WORK INSTRUCTION ▸
Start at the line below containing "Q: What does hybrid DFT (HSE06) give for BiRhF6" and stop at the line containing "Answer: energy relative". Repeat every line of that stretch exactly, and nothing outside it.

#####

DFT results

Formula & Symmetry & System & Method & Remark & Surface energy [J/m²] \\
\hline
Sc2SiTe4 & C2/m, monoclinic & (100) surface plane & r2SCAN+rVV10 & may be polar & 0.47 \\
AgZn2BO4 & I-42m & (114) surface & r²SCAN & - & 1.04 \\
ZnInGeAs3 & Cm & (11-1) surface & r²SCAN & - & 0.69 \\
U2Co3Si & P6_3/mmc, hexagonal & (10-12) surface plane & r²SCAN & - & 2.11 \\
BaLaMgRuO6 & R3 & (01-15) surface & r²SCAN & may be polar & 1.30 \\
KSH & P2_1/m, monoclinic & (110) surface plane & r²SCAN & - & 0.14 \\
Rb3Ga2As2 & R-3m, rhombohedral & (01-18) surface plane & r2SCAN+rVV10 & - & 0.20 \\
InSn2I5 & I4/mcm, tetragonal & (102) surface plane & r2SCAN+rVV10 & - & 0.18 \\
1. methylated amorphous SiO2 (a model of SiOCH), with 2.8 Si-CH3 and 1.4 OH per nm², reaction O-H* + MoF6 → O-MoF5* + HF, 1.45 nm² cell: rev-vdW-DF2//r2SCAN+rVV10 (remark: not checked against measurements; one patch of a glass that a learned potential made; the slab may have a lower form) final-state energy with products adsorbed, relative to reactants at infinite separation -0.42 eV, overall energy change of reaction from isolated reactants to isolated products -0.16 eV, gaseous product desorption energy 0.26 eV
2. Rh thermal ALD process Rh(CH2CHCH2)3/O2/CH3OH on Rh(111), doses: 10 Pa for 2 s then 100 Pa for 10 s then 100 Pa for 10 s, with 5 s purges: a mean-field microkinetic model on rev-vdW-DF2 (worse than guessing on published processes) (remark: this model missed its lab check; depends on steps whose barriers are unknown; the model has no sink for the precursor's carbon, so any that stays limits growth; self-limited growth) net Rh growth per cycle at 200 °C 0.37 atoms/nm², net Rh growth per cycle at 300 °C 1.3 atoms/nm², net Rh growth per cycle at 400 °C 1.3 atoms/nm²
3. CCHC(C)CHCCHC_ads on ruthenium (10-11): r2SCAN+rVV10//rev-vdW-DF2 (remark: the same calculation in rev-vdW-DF2 missed its lab check) formation energy with CH4(g) and H2(g) as reference states 7.73 eV
4. bare (10-10) facet of hexagonal wurtzite ZnO, surface O atom (bonded to 3 Zn, and to Hf of the adsorbate; level with the adsorbate-free surface's top heavy atom) beside the adsorbed product of the step Hf(NEtMe)4 → Hf(NEtMe)3* + NEtMe*, at a coverage of 0.75/nm²: r2SCAN ΔSCF on r2SCAN+rVV10 geometries (remark: its lab check passed, but had no case like this; the product may have lower forms) O 1s core-level binding energy (CLBE, from the surface's pre-adsorption vacuum level, aligned to one measured peak) 535.26 eV, XPS chemical shift of O 1s from the substrate component -0.21 eV, O 1s CLS in the initial-state approximation, relative to the substrate peak -0.31 eV, final-state contribution to the O 1s core-level shift relative to the substrate peak 0.10 eV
DFT results

formula & space group & system & method & remark & E_vac − E_CBM [eV] \\
\hline
ZrTi3Se8 & - & neutral antisite Zr on the Ti sublattice in a sheet, 36-atom cell & DFT (LDA) & doubtful: the k-points may have missed a band edge, or a crossing of bands & 5.5 \\
LiAlSe2(010) surface & #33 & 16.5 Å film & DFT-HSE06 & - & 2.8 \\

Q: What does optB88-vdW give for YAgSe2 (yttrium silver selenide) [P-421m, no. 113]?
A: The hole effective mass (harmonic mean over directions) is 0.557 mₑ.

Task: estimate the optB88-vdW result for D03 Fe3Ge.
Answer: volume per atom 11.7 Å³/atom
Measurements on Fe3Ge (P63/mmc) find a volume of 12.21 Å³/atom (diffraction).

Task: estimate the OFR2 result for ZrMoGe4 (zirconium molybdenum germanide) [Cmmm, no. 65].
Answer: mean density of states in a window of roughly ±0.2 eV centred on EF 0.385 states/eV per atom

Q: What does hybrid DFT (HSE06) give for BiRhF6 [R-3]?
A: The calculated direct gap Eg,dir is 4.104 eV.

Q: What does vdW-DF-cx give for In4NP3 [Cm]?
A: The calculated E_gap is 0.00 eV.

Task: estimate the hybrid DFT (HSE06) result for Mg2Sc2Cu intermetallic [I4/mmm, no. 139].
Answer: B0 56 GPa

Q: What does hybrid DFT (HSE06) give for ZrNbBi intermetallic [I4/mmm, no. 139]?
A: The lowest q = 0 optical phonon frequency ν_opt (minus sign if imaginary) is 71.46 cm^-1.

Task: estimate the hybrid DFT (HSE06) result for ordered Mg0.5Cd0.5O [R3m, no. 160] (remark: doubtful: it includes the strain energy of another functional's geometry).
Answer: energy relative to the R-3m phase 60.78 meV per atom

Q: What does DFT (PBEsol) give for ordered In0.75Ga0.25As0.25Sb0.75 [R3m, no. 160] (remark: without LO-TO splitting)?
A: The maximum zone-center phonon frequency (no LO-TO splitting) is 206 cm^-1.

Q: What does BEEF-vdW give for Ba2SrLa4O9 (barium strontium lanthanum oxide) [R3, no. 146]?
A: The mixing energy relative to Ba3La4O9 and Sr3La4O9 in the R3 structure is -2.042 meV per atom.

Task: estimate the MACE-MPA-0 (machine-learned potential) result for RbCuSe (rubidium copper selenide) [I4/mmm, no. 139].
Answer: volume per atom 36.6 Å³/atom

Q: What does DFT (r2SCAN) give for InGaAlVAs4 [Pm] (+1.6% uniaxial strain along [100]) (remark: without LO-TO splitting)?
A: The maximum zone-center phonon frequency (no LO-TO splitting) is 345 cm^-1.

Q: What does PET-MAD-S 1.6 (machine-learned potential) give for GaSe (gallium selenide) [Fm-3m, no. 225]?
A: The formation energy is -0.39 eV/atom.
As measured, GaSe (phase not stated) has a formation enthalpy of -145 kJ/mol (single crystal, 298.15 K, combustion and synthesis calorimetry).

Q: What does hybrid DFT (HSE06) give for Ag4Al intermetallic [C2/m, no. 12] (cell parameters taken from Ag4In)?
A: The mean density of states in a window of roughly ±0.2 eV centred on EF is 0.259 states/eV per atom.

Q: What does SevenNet-l3i5 (machine-learned potential) give for BaAlCu2 [R3m]?
A: The formation energy is -0.18 eV/atom.

Q: What does DFT (r2SCAN) give for InAsSnS [R3m]?
A: The mean density of states in a window of roughly ±0.2 eV centred on EF is 0.134 states/eV per atom.

Q: What does HSE06+D3(BJ) give for F4N2Nb [P-1, no. 2]?
A: The lowest q = 0 optical phonon frequency ν_opt (minus sign if imaginary) is 21.18 cm^-1.

Task: estimate the hybrid DFT (HSE06) result for MgFe2O3 (magnesium iron oxide) [C2/m, no. 12] (remark: not the ground state; doubtful).
Answer: calculated E_gap 2.67 eV

Q: What does hybrid DFT (HSE06) give for Ru6ZnSi [P4/mmm]?
A: The B0 is 293 GPa.

Q: What does DFT (PBEsol) give for MgMoO4 [P21/c]?
A: The B0 is 13 GPa.

Task: estimate the PET-OMAD-S (machine-learned potential) result for TaHfMo2P4 (tantalum hafnium molybdenum phosphide) [Pmm2, no. 25].
Answer: formation energy -0.94 eV/atom

Q: What does PET-MAD-S 1.6 (machine-learned potential) give for Cu2GeSSe2 [Imm2, no. 44] (remark: without LO-TO splitting)?
A: The maximum zone-center phonon frequency (no LO-TO splitting) is 299 cm^-1.

Task: estimate the HSE06+D3(BJ) result for BiSe2S3F [P1] (remark: doubtful).
Answer: hole effective mass (harmonic mean over directions) 0.335 mₑ

Task: estimate the DFT (r2SCAN) result for S6Si2Ti [P-31m, no. 162].
Answer: volume per atom 17.3 Å³/atom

Simulation summary

Compound; Space group; Case; Method; Remark; Energy of substitution [eV]
SrLaCu2As2; P-3m1; Ta substituting for Sr, 1 in 4; PBEsol; -; 4.31
WSn3S5Se3; Cm; Bi substituting for S (site 1 of 3), 1 in 10; PBEsol; -; 0.66
chalcopyrite silver aluminum telluride; -; Ni_Ag, 1 in 8; r2SCAN; -; 0.76
InSbTe2; R3m; As substituting for Te (site 1 of 2), 1 in 14; r2SCAN; doubtful; 0.45
Hf2PtNiSi2; R3m; Ag_Pt, 1 in 4; LDA; doubtful: it includes the strain energy of another functional's geometry; 3.07
paraelectric antimony sulfoiodide; Pnma; Hg_Sb, 1 in 8; MACE-MPA-0 (machine-learned potential); doubtful: it includes the strain energy of another functional's geometry; 1.16
LaCu3Ge2; P63/mmc; Ga_Ge, 1 in 12; PBEsol; -; 0.14
Cd5HgSe6; R3; P_Se (site 3 of 4), 1 in 12; MACE-MPA-0+D3(BJ) (machine-learned potential); -; 1.36
Sb4STe5; Pm; Br substituting for Te (site 2 of 5), 1 in 20; HSE06+D3(BJ); doubtful: it includes the strain energy of another functional's geometry; -0.29
Sn5Ge7; P3; B substituting for Ge (next to 4 Sn), 1 in 21; SevenNet-l3i5 (machine-learned potential); -; 1.05
CuAl7; Cm; Pb_Al (next to 8 Al and 4 Cu), 1 in 42; HSE06; -; 1.37
Ag3PSe4; Pmn21; Be substituting for P, 1 in 4; HSE06; doubtful: it includes the strain energy of another functional's geometry; 1.28
ScTi2Fe3; P4/mmm; Ta_Ti, 1 in 8; r2SCAN+rVV10; -; -0.15
NbIr3; Pm-3m; Zn_Nb, 1 in 8; BLYP; doubtful: it includes the strain energy of another functional's geometry; 1.87
wolframite indium niobate; -; Li_In, 1 in 8; MS1; doubtful: it includes the strain energy of another functional's geometry; 3.07
Bi3InS6; Cm; P_S (site 3 of 6), 1 in 18; rVV10; -; 1.91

#####

EXERCISE SOLUTION ▸
Q: What does hybrid DFT (HSE06) give for BiRhF6 [R-3]?
A: The calculated direct gap Eg,dir is 4.104 eV.

Q: What does vdW-DF-cx give for In4NP3 [Cm]?
A: The calculated E_gap is 0.00 eV.

Task: estimate the hybrid DFT (HSE06) result for Mg2Sc2Cu intermetallic [I4/mmm, no. 139].
Answer: B0 56 GPa

Q: What does hybrid DFT (HSE06) give for ZrNbBi intermetallic [I4/mmm, no. 139]?
A: The lowest q = 0 optical phonon frequency ν_opt (minus sign if imaginary) is 71.46 cm^-1.

Task: estimate the hybrid DFT (HSE06) result for ordered Mg0.5Cd0.5O [R3m, no. 160] (remark: doubtful: it includes the strain energy of another functional's geometry).
Answer: energy relative to the R-3m phase 60.78 meV per atom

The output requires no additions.